**Exercise:**
Check the three statements here against the article on Australian grocery prices. For each one, write yes if the article agrees with it or no if it does not, and quote the words that decide the matter.
1. Food, beverage and tobacco prices had gone up by an average of 2.7% each year since 1993.
2. Christopher Zinn speaks for the consumer group Choice.
3. Margy Osmond regards the targeting of the big grocers as fully justified.

---------- Given passage

Grocery prices under scrutiny again

Posted by Daniel Palmer on 20th July 2009

The release of price data from the Reserve Bank of Australia on Thursday has again put the major supermarket chains under the spotlight.

The RBA’s research established that food, beverage and tobacco prices had risen 4% each year, on average, since 1993 – comfortably above the 2.7% core inflation recorded.

“The various types of food included in the CPI show a broadly similar trend price increase over this period, although the prices for dairy, cereals and fruit and vegetable items have grown comparatively fast in recent years,” the central bank advised. “The recent strong price rises for these goods partly reflects the increase in raw food input prices – which have been affected by the poor conditions for agriculture in Australia and the rise in prices globally – though the raw input is only one part of the final retail price due to processing and distribution costs, and margins.”

Spokesman for consumer group Choice, Christopher Zinn, contends that the price rises can be linked to limited competition in the grocery sector.

“This will come as no surprise to anyone who does the shopping. You really don’t have to be a Reserve Bank economist to know that fresh produce out of all the things that you buy in the grocery story have really been going up,” he told ABC radio over the weekend. “Really the one thing we can change in the short term is to look at how competitive this sector is and what can be done to inject more competition because that is the one thing that really is the consumer’s friend in this issue.”

Margy Osmond from the Australian National Retailers Association – which represents Coles, Woolworths and Franklins – disagrees, believing the recent activity in the sector bodes well for healthy competition.

“If you’ve got companies like Costco and Aldi, Foodworks, all entering the marketplace, that doesn’t tell me it’s uncompetitive marketplace; that tells me it’s a very healthy marketplace and consumers are getting the benefits from it,” she said. “I think it’s easy to pick the big grocers sometimes as a target, and I think it’s completely unwarranted.”

--------------------
---------- Given material

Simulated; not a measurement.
{"material": "amorphous Si₆₀N₂₁H₁₉ at 2.172 g/cm³", "family": "covalent amorphous films", "design": {"base": "Si", "second": "H", "second_percent": 19, "third": "N", "third_percent": 21, "fourth": null, "fourth_percent": 0, "packing": 89}, "nominal_atomic_percent": {"H": 19.0, "N": 21.0, "Si": 60.0}, "method": "One cell of this glass, which learned potentials quenched from the melt and DFT then relaxed. One cell's values scatter about the glass's. Springs hindered gas molecules from forming while it was hot, and where there is Si they also hinder any O from bonding to C or H. The density is an input. So fast a quench leaves far more dangling bonds than a real film has, and the composition may really crystallise or unmix. VASP then calculated the cells in r²SCAN+rVV10 at one k-point, without spin. A cell counts as relaxed if no force is over 0.15 eV/Å. A learned potential proposes how the ions follow a strain or a field, and directions in which it slides are pinned. That can leave one cell's modulus a fifth too high. The moduli are Voigt's averages, an upper bound. Neighbours are counted within 0.4 Å of the sum of their covalent radii but not across four-membered rings, and their means are over the atoms other than hydrogen. The mean bond length averages each kind of bond's median, and leaves out bonds to hydrogen. The formation energy is from the elements' crystals and molecules, whose runs had their own cutoff and k-meshes, with no correction. The electrons' responses are plain r²SCAN's. The spectrum is of independent electrons on a finer mesh, with the empty bands raised by HSE06's shift. The index is at 633 nm, from ε∞ in a finite field, with that spectrum's dispersion. A defect's absorption can pull a cell's index below √ε∞.", "check_against_measurements": {"summary": "Against measurements on deposited films, at their measured densities, this method's mean error, and its root-mean-square error in a change, were: Young's modulus 15% high and 31% (9 cases, and 4 with no value); index 31% high and 76% (10 cases, and 7 with no value); dielectric constant κ 4% low and 23% (13 cases, and 1 with no value). Over amorphous materials of all sorts, they were 1% high and 2% for 50 bond lengths, and 1% high and 13% for 53 coordination numbers. The index did no better than predicting no change. No formation energy or thermal conductivity was compared.", "properties": {"Young's modulus": {"bar": "missed, with an error in a change of 31%, against a bar of 22% and 143% for predicting no change", "least_change_taken_as_resolved": "37%"}, "dielectric constant κ": {"bar": "missed, with an error in a change of 23%, against a bar of 15% and 40% for predicting no change", "least_change_taken_as_resolved": "27%"}, "mean bond length": {"bar": "missed, with an error in a change of 2.7% among films, against a bar of 2% and 22% for predicting no change", "least_change_taken_as_resolved": "4%"}, "mean coordination number": {"bar": "missed, with an error in a change of 13% (15% among films), against a bar of 10% and 69% for predicting no change", "least_change_taken_as_resolved": "17%"}}, "failed": {"refractive index": "an error in a change of 76%, against a bar of 3.5% and 18% for predicting no change"}}, "atoms_in_the_cell": {"H": 22, "N": 24, "Si": 69}, "density_g_per_cm3": 2.172, "youngs_modulus_gpa": 94.975, "mean_coordination": 3.72, "mean_bond_length_angstrom": 2.113, "formation_energy_ev_per_atom": -0.206, "pressure_gpa": -1.116, "bulk_modulus_gpa": 62.814, "shear_modulus_gpa": 38.051, "failures": [], "structure_from_the_learned_potential": {"cubic_cell_side_angstrom": 12.063, "positions_angstrom": {"H": [[11.593, 8.161, 2.511], [6.281, 5.282, 11.264], [5.094, 1.402, 3.664], [4.562, 2.223, 10.432], [3.795, 5.15, 0.425], [10.042, 0.264, 4.63], [6.32, 7.304, 5.228], [7.913, 2.137, 4.362], [8.1, 0.149, 10.515], [7.306, 0.018, 3.288], [2.873, 12.004, 7.123], [0.113, 9.579, 0.618], [8.242, 3.721, 6.363], [10.171, 3.967, 2.716], [10.101, 1.815, 8.637], [5.105, 5.781, 8.926], [7.752, 3.168, 10.91], [11.678, 10.266, 10.152], [7.87, 3.759, 8.731], [10.225, 4.309, 10.072], [5.602, 0.247, 7.684], [5.853, 1.482, 9.723]], "N": [[10.424, 10.444, 2.205], [9.366, 0.935, 1.338], [8.546, 2.75, 11.395], [5.868, 3.144, 7.106], [0.47, 0.895, 10.185], [11.948, 0.096, 0.643], [0.452, 6.647, 9.458], [2.97, 5.867, 10.43], [1.459, 1.997, 7.899], [6.045, 3.914, 4.238], [5.799, 1.493, 2.934], [11.255, 2.68, 11.855], [5.209, 2.257, 9.654], [2.827, 6.565, 7.803], [7.774, 3.247, 1.956], [0.731, 4.75, 7.456], [7.966, 11.303, 3.268], [2.018, 1.735, 11.846], [9.682, 8.067, 0.703], [6.712, 0.913, 0.463], [9.633, 5.09, 0.428], [8.231, 10.543, 0.476], [3.331, 3.92, 8.429], [1.03, 3.878, 10.061]], "Si": [[4.529, 2.688, 8.138], [7.587, 9.91, 6.792], [10.413, 6.63, 0.018], [4.151, 7.821, 2.704], [5.9, 10.202, 10.196], [8.99, 4.584, 2.019], [0.514, 0.75, 8.545], [8.104, 6.124, 3.543], [1.941, 11.16, 2.792], [9.523, 6.729, 7.72], [3.764, 7.199, 11.233], [5.528, 4.342, 5.867], [1.091, 6.432, 7.832], [2.74, 10.066, 4.63], [2.505, 2.344, 4.954], [7.226, 11.597, 11.555], [5.983, 6.646, 11.8], [10.733, 0.896, 5.784], [7.585, 2.996, 7.488], [1.383, 5.766, 4.494], [1.238, 0.161, 11.623], [10.384, 9.569, 9.858], [10.848, 7.182, 9.692], [2.472, 8.03, 0.922], [10.238, 8.706, 2.237], [3.335, 4.56, 5.019], [4.866, 4.81, 3.238], [9.738, 5.58, 5.676], [9.949, 3.743, 11.397], [3.751, 9.302, 10.141], [1.16, 4.817, 2.31], [2.927, 1.421, 7.023], [8.913, 9.185, 11.646], [11.924, 4.628, 5.937], [7.478, 7.776, 7.964], [3.227, 2.121, 0.984], [5.736, 10.838, 7.908], [4.956, 9.836, 3.633], [8.992, 11.345, 1.857], [3.353, 4.313, 1.56], [3.658, 5.534, 8.903], [0.127, 2.542, 5.027], [11.707, 11.266, 7.07], [5.968, 6.629, 6.524], [10.336, 7.882, 5.822], [2.118, 1.409, 2.898], [0.568, 7.87, 6.077], [7.356, 9.987, 4.273], [9.519, 10.79, 7.957], [1.607, 3.622, 8.427], [8.886, 8.231, 3.999], [1.575, 9.932, 6.657], [2.698, 10.247, 11.979], [3.814, 7.546, 6.763], [11.998, 10.712, 1.561], [0.693, 2.49, 10.987], [0.64, 6.401, 0.674], [2.78, 7.728, 4.616], [3.644, 9.644, 7.822], [6.077, 6.529, 2.204], [5.224, 0.935, 1.38], [7.153, 8.212, 10.378], [1.269, 5.581, 10.62], [9.215, 1.127, 7.631], [11.005, 1.485, 1.063], [8.063, 1.975, 0.783], [4.13, 10.934, 1.678], [6.947, 2.723, 3.406], [0.115, 2.675, 2.733]]}}, "structure_relaxed_by_dft": {"cubic_cell_side_angstrom": 12.063, "positions_angstrom": {"H": [[11.597, 8.132, 2.561], [6.361, 5.277, 11.288], [5.13, 1.323, 3.678], [4.625, 2.326, 10.487], [3.869, 5.018, 0.296], [10.013, 0.263, 4.567], [6.363, 7.295, 5.215], [7.917, 2.07, 4.394], [8.094, 0.141, 10.47], [7.291, 0.018, 3.243], [2.894, 12.043, 7.341], [0.109, 9.533, 0.601], [8.228, 3.75, 6.393], [10.191, 3.957, 2.725], [10.234, 1.84, 8.534], [5.13, 5.798, 8.928], [7.751, 3.154, 10.928], [11.704, 10.256, 10.118], [7.851, 3.736, 8.773], [10.218, 4.327, 10.055], [5.595, 0.28, 7.666], [5.876, 1.537, 9.734]], "N": [[10.433, 10.431, 2.189], [9.4, 0.93, 1.333], [8.554, 2.742, 11.404], [5.855, 3.148, 7.112], [0.468, 0.929, 10.145], [11.949, 0.059, 0.582], [0.433, 6.65, 9.473], [2.967, 5.886, 10.446], [1.411, 2.052, 7.86], [6.113, 3.932, 4.246], [5.797, 1.499, 2.926], [11.26, 2.682, 11.842], [5.212, 2.299, 9.66], [2.818, 6.604, 7.843], [7.798, 3.222, 1.979], [0.717, 4.821, 7.423], [7.941, 11.289, 3.228], [2.019, 1.713, 11.828], [9.683, 8.06, 0.735], [6.749, 0.882, 0.476], [9.625, 5.08, 0.438], [8.263, 10.546, 0.451], [3.312, 3.958, 8.43], [1.029, 3.908, 10.051]], "Si": [[4.502, 2.718, 8.154], [7.555, 9.923, 6.795], [10.411, 6.622, 0.04], [4.055, 7.857, 2.842], [5.882, 10.232, 10.198], [9.005, 4.57, 2.037], [0.392, 0.846, 8.497], [8.123, 6.137, 3.59], [1.933, 11.078, 2.794], [9.466, 6.704, 7.737], [3.788, 7.185, 11.282], [5.505, 4.343, 5.862], [1.077, 6.511, 7.841], [2.697, 10.016, 4.686], [2.506, 2.209, 4.934], [7.248, 11.59, 11.538], [6.017, 6.627, 11.848], [10.708, 0.906, 5.716], [7.574, 3.006, 7.507], [1.426, 5.628, 4.354], [1.229, 0.153, 11.554], [10.396, 9.56, 9.854], [10.83, 7.169, 9.689], [2.477, 8.03, 0.968], [10.238, 8.691, 2.278], [3.337, 4.428, 4.945], [4.885, 4.762, 3.203], [9.786, 5.63, 5.678], [9.951, 3.742, 11.385], [3.773, 9.264, 10.142], [1.244, 4.712, 2.198], [2.909, 1.429, 7.063], [8.941, 9.181, 11.648], [11.962, 4.664, 5.871], [7.422, 7.777, 7.976], [3.26, 2.05, 0.944], [5.721, 10.87, 7.917], [4.923, 9.888, 3.666], [9.006, 11.341, 1.843], [3.444, 4.23, 1.471], [3.667, 5.569, 8.914], [0.143, 2.542, 5.008], [11.661, 11.317, 7.052], [5.906, 6.652, 6.5], [10.307, 7.977, 5.923], [2.165, 1.324, 2.851], [0.526, 8.086, 6.22], [7.318, 9.984, 4.242], [9.506, 10.79, 7.954], [1.58, 3.674, 8.397], [8.891, 8.254, 4.064], [1.572, 10.09, 6.765], [2.69, 10.22, 11.959], [3.727, 7.573, 6.715], [12.003, 10.689, 1.521], [0.706, 2.513, 10.974], [0.641, 6.391, 0.687], [2.471, 7.678, 4.7], [3.644, 9.65, 7.839], [5.997, 6.59, 2.253], [5.252, 0.885, 1.377], [7.143, 8.229, 10.389], [1.262, 5.599, 10.63], [9.227, 1.153, 7.599], [11.045, 1.464, 1.047], [8.085, 1.959, 0.793], [4.117, 10.896, 1.681], [6.972, 2.693, 3.431], [0.199, 2.613, 2.686]]}}, "run_times": ["melt and quenches on learned NEPs in LAMMPS, and an anneal on PET-MAD-S 1.6, 6 runs (115 atoms): 4,124 to 5,783 s each on 4 vCPUs (AMD EPYC).", "r²SCAN+rVV10 relaxation in VASP, 6 runs (115 atoms): 536 to 1,164 s each on 16 vCPUs (AMD EPYC, Intel Xeon).", "r²SCAN response to a field in VASP, 4 runs (115 atoms): 1,492 to 3,026 s each on 16 vCPUs (AMD EPYC, Intel Xeon).", "r²SCAN+rVV10 force constants in VASP, 4 runs (115 atoms): 980 to 1,071 s each on 16 vCPUs (AMD EPYC).", "r²SCAN+rVV10 elastic constants in VASP, 6 runs (115 atoms): 889 to 2,043 s each on 16 vCPUs (AMD EPYC, Intel Xeon).", "HSE06 levels in VASP, 4 runs (115 atoms): 104 to 153 s each on 16 vCPUs (AMD EPYC, Intel Xeon).", "r²SCAN optical spectrum in VASP, 4 runs (115 atoms): 429 to 644 s each on 16 vCPUs (AMD EPYC, Intel Xeon).", "r²SCAN response to a field in VASP (again, by damped steps, as the Born charges had missed their sum rule) (115 atoms): 5,014 s on 16 vCPUs (AMD EPYC)."]}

--------------------

**Exercise response:**
1. No: "food, beverage and tobacco prices had risen 4% each year, on average, since 1993"
2. Yes: "Spokesman for consumer group Choice, Christopher Zinn"
3. No: "I think it’s easy to pick the big grocers sometimes as a target, and I think it’s completely unwarranted."